Ballard explained that this long stretch has “dried out” many resources. But as an open-intake facility, it can’t turn away any strays.
Then the Fourth of July came with another spike in stray pets.
“We got several in the Fourth of July, and really just leading up to the Fourth of July and even after, because people are still doing fireworks and that does scare the animals, definitely,” she said.
“In fact,” Ballard continued, “I’m actually fostering a dog who broke through a window and seriously injured himself by breaking through a window on the Fourth of July.”
Ballard said that the effort in mid-July to get people to adopt was successful and dozens of animals were adopted that weekend.

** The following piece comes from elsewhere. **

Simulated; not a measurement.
{"film": "amorphous InGaZnO₄ of low density (5.24 g/cm³)", "defect": "an oxygen vacancy", "method": "Plane-wave PAW DFT in VASP 6.6.1, with the potentials In_d, Ga_d_GW, Zn, O and H, at 450 eV, in a periodic amorphous cell of about 72 metal atoms, made self-consistent at the one k-point (¼, ¼, ¼). Each run begins with a rough one in PBEsol, which in a charged cell gives a BRMIX warning, as it starts from neutral atoms. Every run is a single point at a structure that r²SCAN relaxed in our DFT code, in a cell that a learned potential had quenched. A defect's structure is a minimum from a search about one site. It needn't be the lowest there, nor its charge the stable one. The cell has one defect for about 100 O, and a uniform background cancels any charge. Its O are matched to the perfect film's by the least movement, which also names any vacant site, and a distance from the defect is from the nearest of that site and its H. The O K edge is the absorption of X-rays by one O's 1s electron, in the dipole approximation, as the mean of three polarisations. The cell is made self-consistent, without spin, with a whole 1s electron or half of one taken from that O and from the cell, in the meta-GGA r²SCAN or LAK. With that density held, the empty levels are found at four special k-points. A line's energy is its level, plus the cost in total energy of the whole hole in the same functional, plus one constant for each method, which puts crystalline ZnO's highest peak at 537.6 eV, the median of seven published spectra, which span 1.1 eV. Lines are Gaussians, 1 eV wide at half height, and there are no vibrations or excitations of a second electron. Everything is for 528 to 548 eV. The edge is where the cross-section first reaches 0.25 Mb, the mean energy is weighted by it, and a peak is a maximum that stands out by 3% of the highest. An initial-state shift is the depth of r²SCAN's 1s level with no hole, less the mean in the perfect cell. For that, the levels of the half of the atoms that lie furthest from the defect are aligned with the perfect cell's. The O is the hydroxyl's, or at a vacancy the one within 4 Å whose level the vacancy changes most, up or down. It's compared with the O at the same site of the perfect film. A film's spectrum would be the mean over all its O. In, Ga and Zn count as bonded to O within 2.65, 2.35 and 2.5 Å, and to H within 2.45, 2.2 and 2.25, and H to O within 1.3.", "film's_making": "The film is modelled by 8 cubic, periodic and stoichiometric cells of 168 atoms, with no surface and no hydrogen of their own. A learned potential cooled each from a melt, at 10 K/ps from 1,900 to 700 K, in a swollen box that it then released, which left it less dense, with wider voids. r²SCAN relaxed the cells to zero pressure, though a cube keeps a shear stress of about 1 GPa, and aged them: it put a vacancy (neutral, and +2) or a proton at each O, or a hydride beside each metal atom, relaxed, undid that and relaxed again, and kept any form that was over 0.04 eV lower with no O–O or metal–metal bond. A wider search can still find lower ones. A sputtered or ALD film isn't made so, and its structure may differ.", "known_errors": "At three sites in r²SCAN with a whole hole, a 3×3×3 mesh in place of the four k-points changed the cross-section by 1% on average, and moved the edge and peaks by at most 0.1 eV, though a faint peak can come or go. No larger cell was tried, and no second code has repeated a spectrum.", "lab_check": "Six measured peaks of crystalline β-Ga₂O₃, In₂O₃ and Mg(OH)₂ were compared with our nearest ones. On the scale that we had fixed beforehand, from the highest peaks of ZnO and MgO, r²SCAN's with a whole hole were 1.0 eV off on average, or 30% of the peaks' spacing, which misses our bar of 15%. That matched different peaks of MgO, so after seeing the spectra we set the scale here on ZnO alone. On it the miss is 0.5 eV (15%) with a whole hole in either functional, which is no fresh test. Half a hole does as well on the oxides, but gives no separate first peak in the hydroxide. The heights weren't checked, and we found no measured spectrum of a film like these or of a defect.", "series": "O K edges: oxygen vacancies in amorphous InGaZnO₄ of low density (5.24 g/cm³)", "cell": {"name": "cell 2, site 117", "atoms_with_no_defect": "In24 Ga24 Zn24 O96", "side_Å": 13.11, "film's_density_g/cm³": 5.24}, "charge": "+2", "metals_about_the_vacant_site_in_the_perfect_film": "In2Zn2", "atoms_within_4_Å_of_the_defect_or_described_below,_by_their_numbers_in_this_cell,_xyz_in_Å": "the vacant site: 0.00 0.00 0.00; In 4: -0.36 -1.37 1.48; Zn 54: -1.02 -0.76 -1.75; Zn 65: 2.03 -0.65 -0.86; O 104: -1.17 -2.00 -0.35; O 156: 1.77 -1.44 0.80; O 74: 1.18 0.01 -2.44; O 72: -1.78 0.95 2.14; O 128: -1.32 0.97 -2.50; O 147: 0.56 -0.47 3.11; Ga 27: 0.36 1.66 -2.93; O 106: -0.93 3.28 0.57; O 116: 1.83 2.85 0.73; O 135: 0.25 -3.45 1.50; Ga 47: 2.30 -1.12 2.81; O 85: -2.06 -1.96 2.56; Ga 40: -2.47 2.59 1.42; O 134: 3.90 0.11 -0.73", "about_this_form": ["The film doesn't go back once this defect is undone, so its changes include a lasting rearrangement."], "O": "atom 74", "is": "the most changed O within 4 Å", "neighbours_(and_how_many_O_each_metal_has)": "Ga at 1.91 Å (4 O), Zn at 1.92 Å (4 O), Ga at 1.94 Å (4 O), Zn at 2.43 Å (4 O)", "from_the_defect_Å": 2.71, "in_the_perfect_film": "Ga at 1.87 Å (4 O), Ga at 1.89 Å (4 O), Zn at 1.96 Å (4 O)", "moved_from_there_Å": 0.24, "initial-state_shift_in_r²SCAN_eV": 0.82, "of_which_the_change_from_the_perfect_film_eV": 0.7, "absorption_in_the_perfect_film": {"cross-section_in_Mb_at_every_0.5_eV_from_528_eV": {"r²SCAN, whole hole": "0.00 0.00 0.00 0.00 0.00 0.00 0.01 0.03 0.09 0.23 0.54 0.95 1.16 1.19 1.06 0.81 0.68 0.64 0.57 0.58 0.62 0.61 0.62 0.70 0.65 0.54 0.51 0.59 0.68 0.67 0.56 0.49 0.44 0.41 0.41 0.40 0.39 0.39 0.39 0.39 0.38", "r²SCAN, half a hole": "0.00 0.00 0.00 0.00 0.00 0.01 0.02 0.05 0.11 0.22 0.42 0.74 1.02 1.14 1.14 1.00 0.90 0.78 0.71 0.71 0.66 0.64 0.77 0.84 0.72 0.60 0.60 0.75 0.87 0.82 0.71 0.62 0.55 0.55 0.53 0.49 0.47 0.47 0.45 0.43 0.45", "LAK, whole hole": "0.00 0.00 0.00 0.00 0.00 0.00 0.01 0.04 0.12 0.30 0.66 1.01 1.09 1.08 0.95 0.73 0.66 0.61 0.55 0.56 0.57 0.56 0.59 0.65 0.60 0.52 0.51 0.59 0.67 0.64 0.53 0.46 0.43 0.41 0.41 0.40 0.39 0.40 0.39 0.39 0.38"}, "peaks_in_eV_(and_Mb)": {"r²SCAN, whole hole": "534.4 (1.19), 539.6 (0.70), 542.2 (0.69)", "r²SCAN, half a hole": "534.7 (1.16), 539.4 (0.85), 542.1 (0.87)", "LAK, whole hole": "534.0 (1.09), 539.6 (0.66), 542.1 (0.67)"}, "edge_eV": {"r²SCAN, whole hole": 532.55, "r²SCAN, half a hole": 532.6, "LAK, whole hole": 532.39}, "mean_energy_eV": {"r²SCAN, whole hole": 539.05, "r²SCAN, half a hole": 539.4, "LAK, whole hole": 539.02}}, "absorption_with_the_defect": {"cross-section_in_Mb_at_every_0.5_eV_from_528_eV": {"r²SCAN, whole hole": "0.00 0.00 0.00 0.00 0.00 0.00 0.01 0.04 0.12 0.24 0.51 0.97 1.38 1.50 1.36 0.99 0.65 0.51 0.50 0.47 0.49 0.58 0.59 0.51 0.45 0.41 0.42 0.47 0.54 0.58 0.54 0.46 0.44 0.48 0.51 0.48 0.45 0.43 0.43 0.46 0.47", "r²SCAN, half a hole": "0.00 0.00 0.00 0.00 0.00 0.00 0.03 0.07 0.15 0.25 0.41 0.65 1.07 1.50 1.66 1.38 0.94 0.74 0.66 0.62 0.67 0.69 0.64 0.59 0.53 0.48 0.49 0.54 0.64 0.69 0.63 0.57 0.57 0.61 0.60 0.54 0.50 0.49 0.51 0.55 0.54", "LAK, whole hole": "0.00 0.00 0.00 0.00 0.00 0.00 0.02 0.07 0.15 0.33 0.66 1.09 1.37 1.37 1.19 0.85 0.59 0.50 0.49 0.44 0.47 0.56 0.56 0.48 0.40 0.38 0.42 0.49 0.54 0.56 0.51 0.44 0.43 0.47 0.50 0.47 0.43 0.42 0.43 0.46 0.46"}, "peaks_in_eV_(and_Mb)": {"r²SCAN, whole hole": "534.4 (1.50), 538.7 (0.60), 542.5 (0.58), 545.0 (0.51)", "r²SCAN, half a hole": "534.9 (1.66), 538.3 (0.69), 542.4 (0.69), 544.7 (0.61)", "LAK, whole hole": "534.2 (1.40), 538.7 (0.57), 542.4 (0.56), 545.0 (0.50)"}, "edge_eV": {"r²SCAN, whole hole": 532.52, "r²SCAN, half a hole": 532.5, "LAK, whole hole": 532.32}, "mean_energy_eV": {"r²SCAN, whole hole": 538.94, "r²SCAN, half a hole": 539.19, "LAK, whole hole": 538.87}}, "change_from_the_perfect_film_eV": {"edge": {"r²SCAN, whole hole": -0.03, "r²SCAN, half a hole": -0.1, "LAK, whole hole": -0.07}, "mean energy": {"r²SCAN, whole hole": -0.11, "r²SCAN, half a hole": -0.2, "LAK, whole hole": -0.15}}, "run_times": ["r²SCAN ground state, with core levels and field gradients, in VASP, 2 runs (167 to 168 atoms): 783 to 1,088 s each on 16 vCPUs (AMD EPYC).", "r²SCAN single point with a core hole, and its absorption at that density, in VASP, 2 runs (167 to 168 atoms): 1,478 to 2,168 s each on 16 vCPUs (Intel Xeon).", "r²SCAN single point with half a core hole, and its absorption at that density, in VASP, 2 runs (167 to 168 atoms): 1,953 to 2,629 s each on 16 vCPUs (AMD EPYC).", "LAK single point with a core hole, and its absorption at that density, in VASP, 2 runs (167 to 168 atoms): 2,604 to 2,875 s each on 16 vCPUs (AMD EPYC).", "LAK ground state, with core levels and field gradients, in VASP, 2 runs (167 to 168 atoms): 921 to 986 s each on 16 vCPUs (AMD EPYC, Intel Xeon)."]}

“We are definitely not at the point of having to do a walkthrough and deciding which we have to euthanize,” she said. “But as we all know the shelter environment changes daily.”
But for the Bastrop Shelter, the Fourth of July influx wasn’t as apparent in their data.
For example, from January 5-11 they took in 69 animals and from July 5-11 they also took in 69 animals. Ballard thinks rural animals may be used to loud noises and perhaps some are not as easily spooked by the fireworks.
She said the Fourth of July intakes compound what has been a steady flow of animals throughout the entire year without a reprieve. As of August 9, she said their shelter is over capacity for dogs and at capacity for cats.
Even outside of the Fourth of July fireworks, summer breeding for animals can add to the uptick in numbers shelters see at that time. April Haughey with the Georgetown Animal Shelter explained that her shelter was fortunate in that they were not impacted by July 4th this year, but rather they were impacted by a surge of kittens being born.
The Georgetown Animal Shelter took in in 24 dogs and 6 cats from January 5-9 and 5 dogs and 22 cats from July 5-9.
Many shelters which are not open-intake will not feel these impacts in the same way as the larger shelters which cannot turn away animals.
The Austin Humane Society explained that while it may have seen an increase in the number of people bringing animals in the days following the Fourth of July, those animals are then sent to the Austin Animal Center.
Austin Pets Alive!, which is not an open-intake shelter, still saw an increase as well. From Jan. 5-9 it took in 107 animals and from July 5-9 it took in 146 animals — and a shelter spokesperson said that this Fourth of July was “decently quiet” compared to others.
PAWS Shelter of Central Texas in Leander took in 32 animals July 5-9 and took in 22 animals Jan. 5-9.